Robert Bell became one of the most prominent and influential American booksellers and publishers of the late eighteenth century, in part due to his flamboyant personality and flair for marketing. He disseminated advertising in the same formats as other booksellers and publishers – newspaper notices, book catalogs, handbills, broadsides – yet introduced innovations intended to engage and entice consumers.
Such was the case in an advertisement that Bell placed in the September 8, 1773, edition of the Pennsylvania Journal. If they included a headline at all (other than their names), most advertisers used a stark description of their wares, such as “BOOKS” or “PORT WINE.” Bell, on the other hand, devised a headline that both described and addressed prospective customers: “The CURIOUS IN BOOKS.” In other advertisements, his headlines addressed “THE SONS OF SCIENCE IN AMERICA” and “THE AMERICAN WORLD” and “those who possess a PUBLIC SPIRIT.” In other advertisements, his headlines made dramatic pronouncements, such as “HISTORY” and “LITERATURE” and “XENOPHONTICK BANQUET.” Bell often crafted a headline intended to distinguish his advertisements from others.
He invited “The CURIOUS” to note that “This Day is Published and given away GRATIS, to all who are pleased to call or send for it, ROBERT BELL’S SALE CATALOGUE Of a COLLECTION of NEW AND OLD BOOKS.” Those who desired a copy had the option of visiting the shop or, for their convenience, Bell had catalogs delivered to those who requested them. He emphasized the many choices available, declaring that the catalog listed “above FIFTEEN HUNDRED VOLUMES” and then further elaborating the selection included “a number of elegant and uncommon BOOKS, very scare and rarely to be met with.” That was because many of them were secondhand books from “the LIBRARY of a Gentleman who lately left this Country.” That meant customers had access to rare volumes not widely available in the colonial marketplace. It also implied scarcity, just one copy of many of the books in the catalog, so prospective customers needed to purchase books that interested them quickly.
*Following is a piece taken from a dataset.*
Calculations on the (101) surface of CaNi4Si2 (I4/mcm) (7.6 Å film) with MGGAC yield an average DOS within approximately ±0.2 eV of the Fermi level of 0.556 states/eV per atom. Calculations on MgHg2S3 (Imm2) with HSE06 yield a calculated widest gap in the density of states around E_F of 1.507 eV and a calculated energy gap between occupied and unoccupied states of 1.507 eV. With HSE06, we obtain for Ge6S3SeTe2 (Pm) a calculated widest gap in the density of states around E_F of 0.832 eV and a calculated energy gap between occupied and unoccupied states of 0.832 eV. Calculations on a (110) slab of L10 VRh (15.3 Å film) with vdW-DF yield an average DOS within approximately ±0.2 eV of the Fermi level of 1.109 states/eV per atom.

To encourage “The CURIOUS” to take action, Bell listed more than just the authors and titles of the books in his catalog. Every entry included “the lowest Price fixed to each Book” so consumers could make their own assessments about whether they could afford the books and how much they valued them. Presenting prospective customers with prices also helped them imagine completing transactions and adding books to their own libraries. Although they had to pay for any purchases, Bell distributed the catalogs to “The CURIOUS” for free as a means of getting them started on those imaginative journeys that the bookseller hoped would culminate in sales. Bell combined a lively advertisement and free catalog into an innovative marketing campaign that set him apart from most other booksellers of the period.